I have absolutely no idea what this would sound like, but the first thing that popped into my head when I read your question was to apply the business end of a gas powered weed wacker to the side of a 30 gallon plastic water drum with a microphone nearby.

By playing with the different kinds of plastic blades/ cords available, I imagine you could create a sound something like a kettledrum being attacked by a methed-up chainsaw.

Alternatively, just beat the 30 gallon water drum with different lengths of PVC. Simple and very percussive.
posted by quin at 3:23 PM on July 17, 2009


It's not a percussion instrument, but may I recommend a Rijke Tube for maximum WTF factor?

This is an easy to build instrument with an unusual sound (you'll have to tinker a bit with tube length and screen placement if you're picky about tone), and bonus points that it's powered by open flame.
posted by owls at 3:45 PM on July 17, 2009 [1 favorite]


Here are some examples of Hermeto Pascoal playing everything from a teapot to stalactites.

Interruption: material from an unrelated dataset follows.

{"compound": "CrRh₄CuGa₂", "space_group": "P4/mmm, tetragonal", "system": "germanium substituting for gallium (site 2 of 2), site fraction 1/8", "method": "DFT (PBEsol)", "lattice constant a [Å]": 4.170, "lattice constant c [Å]": 6.019, "mean distance from the doped site to its 8 nearest neighbours [Å]": 2.548, "change in volume per atom [%]": 0.071}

Also, this video of Walter Smetak's handmade instruments might give you some ideas.
posted by umbĂș at 7:48 PM on July 17, 2009


If you ever get a gig playing percussion for Orff's Carmina Burana, you'll need a tall steel stool, a steel rim from a car wheel, and a steel claw hammer. Place #2 on top of #1 and wallop with #3. Try to station this rig behind the tympani so the audience can't see that your hardware actually came from a hardware store. In a less formal gig, own that steel.
posted by Quietgal at 8:43 PM on July 17, 2009


Kazookeylele?
posted by rux at 11:36 PM on July 17, 2009


I love Homemade Instruments! I've recently been collecting coffee cans of all sizes and realized that they all sound different. Even the ones that are the same size have a different tone amongst eachother.